If you build microservices and you are still explaining to people that yes the app works on your machine, this guide will save you from future embarrassment. We will walk through container deployment with Docker, storing images in Amazon ECR, and running them on ECS with AWS Fargate as the serverless runtime. The goal is practical, repeatable steps that fit CI CD workflows and real world microservices.
Start with a Dockerfile that uses an official Node JS or Java base image. For Node JS keep the image lean by installing only what you need at runtime. For Java use a multi stage build so compilation happens in one stage and the final image contains just the runtime jar and jre. That way your runtime image is small and does not ship build tools like maven or gradle.
Build your Docker image locally or in CI so it follows your repository naming convention. Tag the image with a clear version or commit reference so rollbacks are not a treasure hunt. Keep your tags consistent between CI CD pipelines and the ECR repository.
Create a private ECR repository in the AWS account where you will deploy. Authenticate the Docker client using the AWS CLI authentication method so ECS can later pull the image. Push the named image into ECR and confirm it shows up in the console or with the AWS CLI list commands.
The task definition is the brain that tells Fargate what container to run and how. Specify the ECR image name resource limits container port mappings and environment variables. Choose Fargate as the launch type and pick a CPU and memory profile that matches your app. If the app listens on a port make sure the container port mapping matches what your load balancer or service expects.
Create an ECS cluster that uses Fargate. Define a service that references your task definition and set the desired count. If the service needs external traffic attach an Application Load Balancer target group and create health checks that point to your app health endpoint. Rolling updates are handled by the service deployment settings which let you avoid downtime while swapping versions.

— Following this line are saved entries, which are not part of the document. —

Cl 9.64 5.73 13.253
Cl 1.996 5.785 13.258
Cl 9.647 9.624 13.307
Cl 13.498 9.593 13.298
Cl 17.347 9.633 13.298
Cl 1.913 9.661 13.33
Cl 5.819 9.657 13.317
Cl 1.931 13.475 13.309
Cl 5.809 13.512 13.313
Cl 9.649 13.492 13.305
Cl 13.457 13.464 13.309
Cl 17.341 13.465 13.329
Cl 5.855 17.354 13.256
Cl 9.655 17.413 13.251
Cl 17.366 5.846 13.463
Cl 2.113 17.166 13.498

A slab (Bi51Cl50O49, charge -1), relaxed in HSE06:
150
Lattice="19.2772 0 0 0 19.2772 0 0 0 21" pbc="T T F"
Cl 4.141 4.239 7.508
Cl 15.159 18.917 7.512
Cl 0.263 3.998 7.704
Cl 19.038 19.151 7.7
Cl 7.743 0.018 7.76
Cl 7.767 3.885 7.79
Cl 11.559 3.853 7.758
Cl 15.414 4.042 7.813
Cl 7.737 7.767 7.796
Cl 11.56 7.768 7.795
Cl 3.909 7.851 7.837
Cl 7.729 11.588 7.811
Cl 11.574 11.562 7.811
Cl 15.393 15.301 7.838
Cl 7.744 15.381 7.796
Cl 11.565 15.384 7.797
Cl 3.886 19.104 7.815
Cl 11.535 19.266 7.791
Cl 15.444 7.771 7.876
Cl 19.264 7.804 7.894
Cl 15.478 11.549 7.856
Cl 0.012 11.575 7.907
Cl 3.823 11.601 7.855
Cl 0.039 15.344 7.896
Cl 3.859 15.376 7.878
Bi 17 1.627 8.756
Bi 2.309 2.244 8.758
Bi 5.888 1.867 9.185
Bi 9.653 1.935 9.168
Bi 13.417 2.004 9.185
Bi 5.803 5.841 9.177
Bi 9.637 5.819 9.211
Bi 1.952 5.888 9.241
Bi 13.485 5.861 9.221
Bi 9.651 9.669 9.23
Bi 9.654 13.479 9.23
Bi 5.819 17.288 9.223
Bi 9.667 17.329 9.212
Bi 13.501 17.306 9.18
Bi 17.353 17.26 9.244
Bi 17.347 9.648 9.305
Bi 1.968 9.687 9.292
Bi 5.814 9.676 9.258
Bi 13.49 9.659 9.262
Bi 1.958 13.501 9.305
Bi 5.816 13.49 9.263
Bi 13.492 13.472 9.259
Bi 17.339 13.461 9.293
Bi 17.357 5.833 9.395
Bi 1.947 17.314 9.397
O 2.328 3.941 10.137
O 16.978 19.21 10.136
O 9.648 0.011 10.44
O 13.518 0.002 10.396
O 3.914 1.837 10.395
O 7.726 1.942 10.43
O 11.576 1.93 10.43
O 15.392 2.035 10.393
O 5.784 3.871 10.395
O 9.655 3.861 10.44
O 13.424 3.892 10.418
O 5.881 19.257 10.417
Bi 0.015 1.935 10.492
O 7.747 5.805 10.477
O 11.54 5.822 10.485
O 3.953 5.913 10.495
O 15.316 5.874 10.51
O 9.636 7.739 10.472
O 5.848 7.794 10.506
O 13.435 7.769 10.503
O 3.9 9.689 10.523
O 7.747 9.678 10.509
O 11.55 9.668 10.501
O 15.422 9.669 10.531
O 5.817 11.591 10.539
O 9.653 11.574 10.506
O 13.487 11.557 10.538
O 3.882 13.479 10.532
O 7.755 13.48 10.502
O 11.557 13.472 10.51
O 15.403 13.461 10.524
O 5.87 15.379 10.504
O 9.668 15.41 10.472
O 13.456 15.357 10.506
O 15.353 17.236 10.495
O 3.988 17.273 10.511
O 7.764 17.327 10.486
O 11.556 17.345 10.478
O 0.114 5.834 10.611
O 17.357 7.708 10.61
O 1.971 7.804 10.589
O 0.008 9.65 10.577
O 1.938 11.572 10.569
O 17.365 11.576 10.569
O 0.019 13.499 10.578
O 17.333 15.344 10.591
O 1.947 15.44 10.612
O 19.189 17.313 10.613
O 17.287 4.247 10.864
O 2.017 18.9 10.869
Bi 15.392 0.007 11.609
Bi 3.914 3.868 11.609
Bi 7.728 3.883 11.703
Bi 11.54 3.89 11.716
Bi 7.737 7.738 11.746
Bi 11.568 15.409 11.748
Bi 7.765 19.259 11.716
Bi 11.578 19.266 11.704
Bi 3.966 0.001 11.763
Bi 15.338 3.872 11.761
Bi 3.938 7.74 11.786
Bi 11.551 7.736 11.751
Bi 15.388 7.725 11.828
Bi 0.083 7.805 11.822
Bi 0.015 11.574 11.84
Bi 3.897 11.589 11.798
Bi 7.747 11.576 11.781
Bi 11.558 11.572 11.781
Bi 15.409 11.559 11.798
Bi 19.221 15.342 11.823
Bi 3.917 15.423 11.829
Bi 7.753 15.412 11.752
Bi 15.368 15.409 11.787
Bi 18.988 4.222 12.237
Bi 0.317 18.927 12.241
Cl 9.651 1.937 13.101
Cl 13.428 1.908 13.111
Cl 5.875 1.962 13.111
Cl 5.848 5.782 13.131
Cl 13.453 17.369 13.131
Cl 9.626 5.743 13.154
Cl 2.116 5.817 13.193
Cl 13.382 5.827 13.17
Cl 1.929 9.668 13.25
Cl 5.846 9.668 13.215
Cl 9.64 9.65 13.2
Cl 13.461 9.657 13.213
Cl 17.342 9.689 13.218
Cl 1.96 13.458 13.218
Cl 5.844 13.491 13.213
Cl 9.664 13.499 13.2
Cl 13.456 13.483 13.214
Cl 17.371 13.481 13.25
Cl 5.922 17.321 13.17
Cl 17.185 17.331 13.194
Cl 9.676 17.405 13.153
Cl 2.07 1.692 13.297
Cl 17.233 2.177 13.295
Cl 17.007 6.063 13.49
Cl 2.297 17.081 13.492

Relaxed crystal structures

ZnSiN2 (Pmc21), relaxed in HSE06:
{"group": "Pmc2_1", "cell": {"a": 2.975, "b": 5.485, "c": 5.032}, "sites": [["Zn", "2b", 0.5, 0.1674, 0], ["Si", "2a", 0, 0.6552, 0.0005], ["N", "2a", 0, 0.627, 0.3449], ["N", "2b", 0.5, 0.8086, 0.9067]]}

ZnBeSi2N4 (Pmn21), relaxed in HSE06:
{"group": "Pmn2_1", "cell": {"a": 5.87, "b": 5.185, "c": 4.841}, "sites": [["Si", "4b", 0.2492, 0.1619, 0], ["Zn", "2a", 0, 0.3412, 0.4998], ["Be", "2a", 0, 0.6812, -0.0016], ["N", "2a", 0, 0.3395, 0.9183], ["N", "2a", 0, 0.7039, 0.3657], ["N", "4b", 0.2282, 0.8531, 0.8599]]}

ZnBeGe2N4 (Pmn21), relaxed in HSE06:
{"group": "Pmn2_1", "cell": {"a": 6.112, "b": 5.318, "c": 5}, "sites": [["Ge", "4b", 0.249, 0.1664, 0], ["Zn", "2a", 0, 0.342, 0.4984], ["Be", "2a", 0, 0.6778, -0.0015], ["N", "2a", 0, 0.3524, 0.9054], ["N", "2a", 0, 0.6937, 0.3527], ["N", "4b", 0.2277, 0.8388, 0.8717]]}

ZnBeSi2N4 (Pmc21), relaxed in HSE06:
{"group": "Pmc2_1", "cell": {"a": 2.919, "b": 10.496, "c": 4.84}, "sites": [["Zn", "2b", 0.5, 0.0839, 0], ["Be", "2b", 0.5, 0.4203, 0.4956], ["Si", "2a", 0, 0.1859, 0.5063], ["Si", "2a", 0, 0.3471, -0.0001], ["N", "2b", 0.5, 0.1043, 0.4118], ["N", "2a", 0, 0.1959, 0.8606], ["N", "2a", 0, 0.3398, 0.3667], ["N", "2b", 0.5, 0.4235, 0.8804]]}

ZnBeGeSiN4 (Pmc21), relaxed in HSE06:
{"group": "Pmc2_1", "cell": {"a": 2.977, "b": 10.593, "c": 4.928}, "sites": [["Zn", "2b", 0.5, 0.0814, 0], ["Be", "2b", 0.5, 0.4185, 0.4984], ["Si", "2a", 0, 0.1828, 0.5055], ["Ge", "2a", 0, 0.3467, 0.0002], ["N", "2b", 0.5, 0.1054, 0.4063], ["N", "2a", 0, 0.1869, 0.8548], ["N", "2a", 0, 0.3382, 0.382], ["N", "2b", 0.5, 0.4301, 0.8663]]}

ZnBeGeSiN4 (Pmc21), relaxed in HSEsol:
{"group": "Pmc2_1", "cell": {"a": 2.963, "b": 10.523, "c": 4.901}, "sites": [["Zn", "2b", 0.5, 0.0813, 0], ["Be", "2b", 0.5, 0.4183, 0.4983], ["Si", "2a", 0, 0.1821, 0.505], ["Ge", "2a", 0, 0.3465, -0.0001], ["N", "2b", 0.5, 0.1045, 0.4051], ["N", "2a", 0, 0.1863, 0.8553], ["N", "2a", 0, 0.338, 0.3815], ["N", "2b", 0.5, 0.4299, 0.8659]]}

ZnBeGeSiN4 (Pmn21), relaxed in HSE06:
{"group": "Pmn2_1", "cell": {"a": 5.986, "b": 10.507, "c": 4.922}, "sites": [["Si", "4b", 0.2504, 0.1663, 0.5], ["Ge", "4b", 0.2486, 0.3301, 0.0012], ["Be", "2a", 0, 0.0866, -0.0049], ["Zn", "2a", 0, 0.9233, 0.4988], ["Zn", "2a", 0, 0.4185, 0.5006], ["Be", "2a", 0, 0.5927, 0.0022], ["N", "2a", 0, 0.1031, 0.3626], ["N", "2a", 0, 0.9184, 0.9145], ["N", "4b", 0.2278, 0.1674, 0.8554], ["N", "2a", 0, 0.4276, 0.9101], ["N", "2a", 0, 0.5956, 0.357], ["N", "4b", 0.2281, 0.6783, 0.8772]]}

ZnAl2SiN4 (Pc), relaxed in HSE06:
{"group": "Pn", "cell": {"a": 6.151, "b": 5.367, "c": 5.009, "beta": 89.98}, "sites": [["Si", "2a", 0.25, 0.1666, 0], ["Al", "2a", 0.7507, 0.1577, -0.0024], ["Zn", "2a", -0.0008, 0.3333, 0.4978], ["Al", "2a", 0.0009, 0.6728, -0.0026], ["N", "2a", 0.013, 0.332, 0.9083], ["N", "2a", 0.9877, 0.6955, 0.3744], ["N", "2a", 0.2359, 0.863, 0.8748], ["N", "2a", 0.764, 0.8376, 0.8482]]}

Zn2Be3Ge2Si3N10 (Pmc21), relaxed in HSE06:
{"group": "Pmc2_1", "cell": {"a": 2.953, "b": 26.18, "c": 4.874}, "sites": [["Be", "2b", 0.5, 0.0331, 0.998], ["N", "2b", 0.5, 0.0282, 0.3643], ["Ge", "2a", 0, 0.0623, 0.4985], ["N", "2a", 0, 0.0658, 0.8821], ["Si", "2a", 0, 0.1288, 0.0035], ["N", "2a", 0, 0.1271, 0.3552], ["N", "2b", 0.5, 0.1605, 0.9046], ["Zn", "2b", 0.5, 0.1707, 0.4965], ["Zn", "2b", 0.5, 0.236, -0.0031], ["N", "2b", 0.5, 0.2464, 0.4047], ["Si", "2a", 0, 0.2781, 0.5042], ["N", "2a", 0, 0.2793, 0.8558], ["Ge", "2a", 0, 0.344, -0.0005], ["N", "2a", 0, 0.3412, 0.383], ["N", "2b", 0.5, 0.3776, 0.865], ["Be", "2b", 0.5, 0.3743, 0.4985], ["Be", "2b", 0.5, 0.439, 0.984], ["N", "2b", 0.5, 0.4373, 0.371], ["Si", "2a", 0, 0.4677, 0.4896], ["N", "2a", 0, 0.47, 0.8569]]}

Zn2Be3GeSi4N10 (Pmc21), relaxed in HSE06:
{"group": "Pmc2_1", "cell": {"a": 2.93, "b": 26.081, "c": 4.835}, "sites": [["Be", "2b", 0.5, 0.0321, 0.9846], ["N", "2b", 0.5, 0.0308, 0.3694], ["Si", "2a", 0, 0.0615, 0.4887], ["N", "2a", 0, 0.0643, 0.8557], ["Si", "2a", 0, 0.1263, -0.0049], ["N", "2a", 0, 0.1223, 0.3497], ["N", "2b", 0.5, 0.159, 0.9008], ["Zn", "2b", 0.5, 0.1672, 0.4886], ["Zn", "2b", 0.5, 0.2349, -0.0116], ["N", "2b", 0.5, 0.243, 0.4007], ["Si", "2a", 0, 0.2757, 0.4949], ["N", "2a", 0, 0.2798, 0.8495], ["Si", "2a", 0, 0.3407, -0.0116], ["N", "2a", 0, 0.3377, 0.3557], ["N", "2b", 0.5, 0.3714, 0.8692], ["Be", "2b", 0.5, 0.3698, 0.486], ["Be", "2b", 0.5, 0.4341, 0.998], ["N", "2b", 0.5, 0.432, 0.3638], ["Ge", "2a", 0, 0.4658, 0.5006], ["N", "2a", 0, 0.466, 0.8852]]}

Zn4Be6Ge3Si7N20 (Pm), relaxed in HSE06:
{"group": "Pm", "cell": {"a": 4.854, "b": 2.941, "c": 26.132, "beta": 89.96}, "sites": [["Be", "1b", 0.998, 0.5, 0.0333], ["N", "1b", 0.3643, 0.5, 0.0294], ["Ge", "1a", 0.4987, 0, 0.0633], ["N", "1a", 0.8828, 0, 0.0666], ["Si", "1a", 0.0033, 0, 0.1299], ["N", "1a", 0.3557, 0, 0.1281], ["N", "1b", 0.9047, 0.5, 0.162], ["Zn", "1b", 0.4957, 0.5, 0.1718], ["Zn", "1b", 0.9925, 0.5, 0.2382], ["N", "1b", 0.4036, 0.5, 0.247], ["Si", "1a", 0.4985, 0, 0.2793], ["N", "1a", 0.8525, 0, 0.2829], ["Si", "1a", 0.9916, 0, 0.3437], ["N", "1a", 0.3584, 0, 0.3411], ["N", "1b", 0.8726, 0.5, 0.3743], ["Be", "1b", 0.4882, 0.5, 0.3729], ["Be", "1b", 0.0008, 0.5, 0.4369], ["N", "1b", 0.3669, 0.5, 0.4349], ["Ge", "1a", 0.5036, 0, 0.4686], ["N", "1a", 0.8875, 0, 0.4686], ["Be", "1b", 0.4852, 0.5, 0.968], ["N", "1b", 0.8702, 0.5, 0.9704], ["Si", "1a", 0.9889, 0, 0.9397], ["N", "1a", 0.3553, 0, 0.9362], ["Si", "1a", 0.4958, 0, 0.8745], ["N", "1a", 0.8495, 0, 0.8789], ["N", "1b", 0.402, 0.5, 0.8421], ["Zn", "1b", 0.9902, 0.5, 0.8343], ["Zn", "1b", 0.4907, 0.5, 0.7665], ["N", "1b", 0.9024, 0.5, 0.7585], ["Si", "1a", 0.9968, 0, 0.7261], ["N", "1a", 0.3505, 0, 0.722], ["Si", "1a", 0.4903, 0, 0.6613], ["N", "1a", 0.857, 0, 0.6642], ["N", "1b", 0.3717, 0.5, 0.6308], ["Be", "1b", 0.9873, 0.5, 0.6323], ["Be", "1b", 0.5002, 0.5, 0.5682], ["N", "1b", 0.8663, 0.5, 0.5702], ["Ge", "1a", 0.0033, 0, 0.5366], ["N", "1a", 0.3873, 0, 0.5366]]}

Zn4Be6Ge3Si7N20 (Pc), relaxed in HSE06:
{"group": "Pn", "cell": {"a": 5.992, "b": 25.739, "c": 4.854, "beta": 89.97}, "sites": [["Be", "2a", 0.125, 0.966, 0], ["Zn", "2a", 0.1291, 0.1654, 0.004], ["Zn", "2a", 0.1292, 0.3673, 0.0016], ["Zn", "2a", 0.1299, 0.5667, 0.0007], ["Zn", "2a", 0.1288, 0.7663, 0.0025], ["Be", "2a", 0.3786, 0.0653, 0.0014], ["Be", "2a", 0.3754, 0.267, 0.0028], ["Be", "2a", 0.3789, 0.4687, 0.0016], ["Be", "2a", 0.3803, 0.6694, 0.0055], ["Be", "2a", 0.3711, 0.8706, 0.0068], ["Ge", "2a", 0.6243, 0.967, 0.0009], ["Ge", "2a", 0.6304, 0.1629, 0.0051], ["Ge", "2a", 0.6302, 0.3639, 0.0031], ["Si", "2a", 0.6308, 0.5644, 0.0002], ["Si", "2a", 0.6308, 0.7662, 0.0009], ["Si", "2a", 0.8737, 0.0644, 0], ["Si", "2a", 0.8838, 0.266, 0.0015], ["Si", "2a", 0.881, 0.468, 0.0004], ["Si", "2a", 0.875, 0.6684, 0.003], ["Si", "2a", 0.8801, 0.8694, 0.0053], ["N", "2a", 0.1303, 0.9657, 0.3749], ["N", "2a", 0.1388, 0.167, 0.418], ["N", "2a", 0.1377, 0.3691, 0.4172], ["N", "2a", 0.1351, 0.5661, 0.4163], ["N", "2a", 0.1355, 0.7672, 0.4178], ["N", "2a", 0.3772, 0.0674, 0.3737], ["N", "2a", 0.3532, 0.2692, 0.3675], ["N", "2a", 0.3562, 0.4697, 0.3672], ["N", "2a", 0.3673, 0.6722, 0.3637], ["N", "2a", 0.3683, 0.8735, 0.365], ["N", "2a", 0.6195, 0.9671, 0.389], ["N", "2a", 0.6264, 0.1585, 0.3854], ["N", "2a", 0.6263, 0.3577, 0.3827], ["N", "2a", 0.6252, 0.5584, 0.3602], ["N", "2a", 0.6256, 0.7609, 0.3609], ["N", "2a", 0.8706, 0.0656, 0.3645], ["N", "2a", 0.9059, 0.2672, 0.3606], ["N", "2a", 0.9043, 0.4681, 0.3598], ["N", "2a", 0.8917, 0.6711, 0.3603], ["N", "2a", 0.8909, 0.8723, 0.3629]]}

Zn4Be6Ge3Si7N20 (P21), relaxed in HSE06:
{"group": "P2_1", "cell": {"a": 5.117, "b": 4.857, "c": 30.118, "beta": 89.97}, "sites": [["Zn", "2a", 0.0783, -0.001, 0.0272], ["Si", "2a", 0.4272, 0.5045, 0.0262], ["N", "2a", 0.1024, 0.412, 0.0319], ["N", "2a", 0.4481, 0.8571, 0.0213], ["Zn", "2a", 0.5794, -0.0015, 0.0806], ["Si", "2a", 0.9275, 0.5023, 0.0792], ["N", "2a", 0.6036, 0.4089, 0.0728], ["N", "2a", 0.9483, 0.8533, 0.0868], ["Zn", "2a", 0.4201, 0.5, 0.1308], ["Si", "2a", 0.0741, 0.0026, 0.1344], ["N", "2a", 0.3999, 0.9089, 0.1398], ["N", "2a", 0.0537, 0.3523, 0.126], ["Zn", "2a", 0.9196, 0.5061, 0.1832], ["Si", "2a", 0.5734, 0.0089, 0.1869], ["N", "2a", 0.9055, 0.9181, 0.1836], ["N", "2a", 0.5579, 0.3619, 0.1883], ["Be", "2a", 0.0791, 0.0111, 0.2353], ["Ge", "2a", 0.4112, 0.5055, 0.2379], ["N", "2a", 0.0818, 0.3659, 0.2388], ["N", "2a", 0.4185, 0.8885, 0.2354], ["Be", "2a", 0.5834, 0.0061, 0.285], ["Ge", "2a", 0.9102, 0.5068, 0.287], ["N", "2a", 0.5756, 0.372, 0.2882], ["N", "2a", 0.9146, 0.8898, 0.2831], ["Be", "2a", 0.4206, 0.4994, 0.3355], ["Ge", "2a", 0.0905, 0.0058, 0.3341], ["N", "2a", 0.4313, 0.8747, 0.3341], ["N", "2a", 0.0897, 0.3906, 0.3368], ["Be", "2a", 0.9197, 0.4991, 0.3833], ["Si", "2a", 0.587, -0.0023, 0.3823], ["N", "2a", 0.9083, 0.8743, 0.3831], ["N", "2a", 0.5818, 0.3646, 0.383], ["Be", "2a", 0.0824, -0.0076, 0.4297], ["Si", "2a", 0.4165, 0.4964, 0.4294], ["N", "2a", 0.0912, 0.377, 0.4304], ["N", "2a", 0.4196, 0.8646, 0.4283], ["Be", "2a", 0.582, -0.0076, 0.4763], ["Si", "2a", 0.9163, 0.4967, 0.4766], ["N", "2a", 0.5903, 0.3782, 0.4759], ["N", "2a", 0.9203, 0.8644, 0.4771]]}
Se 1.518 10.615 10.423
Se 10.675 7.574 10.462
Se 7.602 10.645 10.456
Cd 6.064 0.003 11.945
Cd 3.05 3.027 11.897
Cd 9.145 3.02 11.918
Cd 0.031 6.033 11.947
Cd 6.136 6.099 11.922
Cd 3.051 9.096 11.918
Cd 9.138 9.115 11.938
Cd 12.154 12.117 11.921
Se 1.533 1.49 13.429
Se 4.587 4.541 13.429
Se 7.587 1.542 13.466
Se 10.709 4.478 13.474
Se 1.591 7.532 13.471
Se 7.639 7.589 13.502
Se 10.659 10.616 13.502
Se 4.529 10.654 13.465
Hg 12.02 2.73 14.979
Hg 6.279 3.281 14.97
Hg 9.211 6.041 14.962
Hg 3.343 6.228 14.979
Hg 0.028 9.034 14.952
Hg 6.098 9.161 14.958
Hg 2.783 11.961 14.962
Hg 9.08 12.152 14.958
Se 4.486 1.578 16.417
Se 1.617 4.455 16.421
Se 10.656 7.593 16.585
Se 7.628 10.619 16.589
Se 10.47 1.524 16.681
Se 7.799 4.517 16.684
Se 4.548 7.778 16.681
Se 1.55 10.445 16.678
Sn 6.364 6.338 17.768
Sn 11.91 11.884 17.763

One interstitial Sn atom (Cd24Hg16Se48Sn5, charge +3, atomic moments summing to 0.7 μB), relaxed in r2SCAN+rVV10:
93
Lattice="12.1762 0 0 0 12.1762 0 0 0 17.7996" pbc="T T T"
Sn 0.01 6.062 0.044
Sn 6.092 12.156 0.042
Sn 3.05 3.022 0.178
Se 7.72 1.592 1.135
Se 10.562 4.447 1.137
Se 1.627 7.684 1.138
Se 4.479 10.53 1.136
Se 7.803 7.772 1.154
Se 10.476 10.442 1.156
Se 1.37 1.335 1.516
Se 4.735 4.703 1.517
Hg 9.152 6.119 2.749
Hg 6.143 9.115 2.748
Hg 12.133 9.096 2.748
Hg 9.13 12.102 2.749
Hg 6.316 2.828 2.958
Hg 11.961 3.208 2.961
Hg 2.855 6.281 2.967
Hg 3.248 11.933 2.962
Se 10.597 1.462 4.342
Se 7.68 4.578 4.337
Se 4.606 7.648 4.341
Se 10.673 7.577 4.337
Se 1.495 10.568 4.337
Se 7.61 10.635 4.332
Se 4.562 1.513 4.373
Se 1.543 4.521 4.374
Cd 3.054 3.019 5.944
Cd 9.138 3.024 5.901
Cd 0.001 6.069 5.894
Cd 6.106 6.075 5.852
Cd 3.05 9.111 5.902
Cd 9.141 9.109 5.856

Stream logs to CloudWatch and set up basic metrics like CPU and memory usage. Test scaling by adjusting the desired count and configuring application autoscaling rules based on CPU or custom metrics. Use rolling deployments in ECS to avoid downtime while updating the task definition reference.
Make your CI CD pipeline produce an image and push it to ECR as a build artifact. Then have a deployment stage that registers a new task definition revision and updates the ECS service to use it. For microservices design each service to have its own ECR repository and independent task definition so teams can ship without stepping on each other.
If you follow these steps you will have a repeatable container deployment path from local build to AWS Fargate that is friendly to CI CD pipelines and microservices architectures. And you will never have to say again that it runs on your machine only.